In an interview with the Hamburg Abendblatt newspaper, he said that German children "are in less danger" of meeting harmful content because they use the internet "less frequently and with less variety" than kids in other countries.
But Markus Beckedahl, whose blog Netzpolitik.org focuses on the intersection between the Internet and German politics, said he found it hard to understand the response gap between countries like Denmark and Sweden, and Germany.
Some say parents, not children, should be targets of information campaigns
"The study said that countries with high Internet usage have more problems," Beckedahl told Deutsche Welle. "But something like 99 percent of German kids have Internet access, and I don't think they have more more Internet usage in Denmark."
One big difference could be the fact that a huge portion of the social-network market for kids and teens in Germany takes place on German-only networks like "SchuelerVZ" ("Student Directory,") German schoolkids' version of Facebook.
"These platforms have a near monopoly on the schoolyard," he added. "Maybe that makes the difference - in Germany, the kids are in closed communities, and in other countries they are just on the Internet."
The age factor
Other poll findings showed children were using the Internet at increasingly young ages: an average of seven in Sweden and eight in several other Northern European countries.
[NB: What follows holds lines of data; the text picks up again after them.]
With transition-state theory on optB88-vdW//r2SCAN+rVV10 (no better than guessing on published processes), we obtain for the initial uptake of bis(tert-butylimido)bis(dimethylamido)molybdenum after the inhibitor bis(dimethylamino)dimethylsilane (100 Pa; a full layer wherever it stays) on bare Mo(110) versus amorphous Si3N4 with 4.3 NH2 and 4.3 NH per nm² (precursor at 10 Pa) (remark: r2SCAN+rVV10 missed its lab check on sticking probabilities; first steps on ideal surfaces, not a film's selectivity; one patch of a glass that a learned potential made; the slab has a lower form; this approach missed its lab check on selectivity; uptake on Mo(110) is rough) a lg of the substrate-to-substrate uptake rate ratio, Mo(110) divided by Si3N4, T = 150 °C of -36.2, a lg of the substrate-to-substrate uptake rate ratio, Mo(110) divided by Si3N4, T = 250 °C of -29.5 and a lg of the substrate-to-substrate uptake rate ratio, Mo(110) divided by Si3N4, T = 350 °C of -25.1.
DFT results

## BaSrRuNbO6 (space group R-3m), superlattice, 2/2 stacking
SevenNet-l3i5 (machine-learned potential) results
V/N: 14 Å3/atom

## CoNiIr4Si4 (space group P-3m1), superlattice, 1/1 stacking
OFR2 results
enthalpy of formation: -0.6 eV per atom

## L1₁-ordered PtCu
WC results
V/N: 14 Å3/atom

## Ti4Ag (space group I4/mmm)
EAM (force field) results
elastic stiffness coefficient c44: 51.08 GPa
highest Γ-point phonon frequency of the simulation cell: 270.4 cm⁻¹
ν_VRH: 0.353
longitudinal wave velocity of the polycrystalline aggregate: 5.037 km s⁻¹
transverse wave speed cT in a polycrystalline solid: 2.400 km s⁻¹
θD^el: 307.2 K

Interviewers, who spoke with 23,000 children between the ages of nine and 16, found it was the youngest children who had the hardest time coping with disturbing material online.
In response to this finding, the study recommended targeting spending and advice at younger age groups to reduce risk and enhance the opportunities of the Internet.
Younger children had more trouble coping with upsetting experiences
Parents were frequently unaware of the risks to which their children had been exposed, the study showed. For example, more than half of parents whose children said they had been bullied online, said they knew nothing of the situation.
Moreover, some 41 percent of parents whose child had seen sexual images online said their child hadn't, and 61 percent of parents whose children had met offline with an online contact, also said their child hadn't.
Beckedahl added that parents should ideally "be aware what their kids are doing, and they should talk to them about what kind of experiences they are having on the Internet."
The study also found that while the overwhelming majority of European kids in the study use the Internet at home (85 percent), many children do have private time to use the Internet.
48 percent use it in their bedroom, and 31 percent via a mobile phone or other handheld device. In some countries, like the United Kingdom, Ireland and Sweden, over one in five young people use the Internet regularly on a handheld device.
Supporting education - for educators
Beckedahl acknowledged that because of this separation between parents and when their children are online, and their lack of awareness of where their kids go online, it may make things difficult for the parents to keep up.
"Parents often lack literacy in the social networks their children are using," he said. "They have no clue what kind of experiences and user interaction their kids would have, and they don't really know what can happen."
His suggestion: shifting Germany's ongoing campaigns for media literacy away from children, and toward parents and teachers.
"Peer to peer education exists already - children figure out how these platforms work themselves," he noted. "The problem is, their parents and teachers aren't able to teach them to behave correctly, and prevent risks."
The study's authors plan to publish official conclusions and recommendations in November. But even in thier preliminary findings, they acknowledge that the harmful potential of the internet is counterbalanced - if not easily outweighed - by the medium's benefits.
Plus, they note that a majority of the kids polled said they had not had any harmful experiences with the Internet at all.
For his part, Beckedahl would like to see the German debate on Internet usage lose its negative tone.
"Our debate about the Internet needs to become more positive," he said. "It is one of the greatest tools we ever had. But if we only talk about the risks, people will fear the Internet."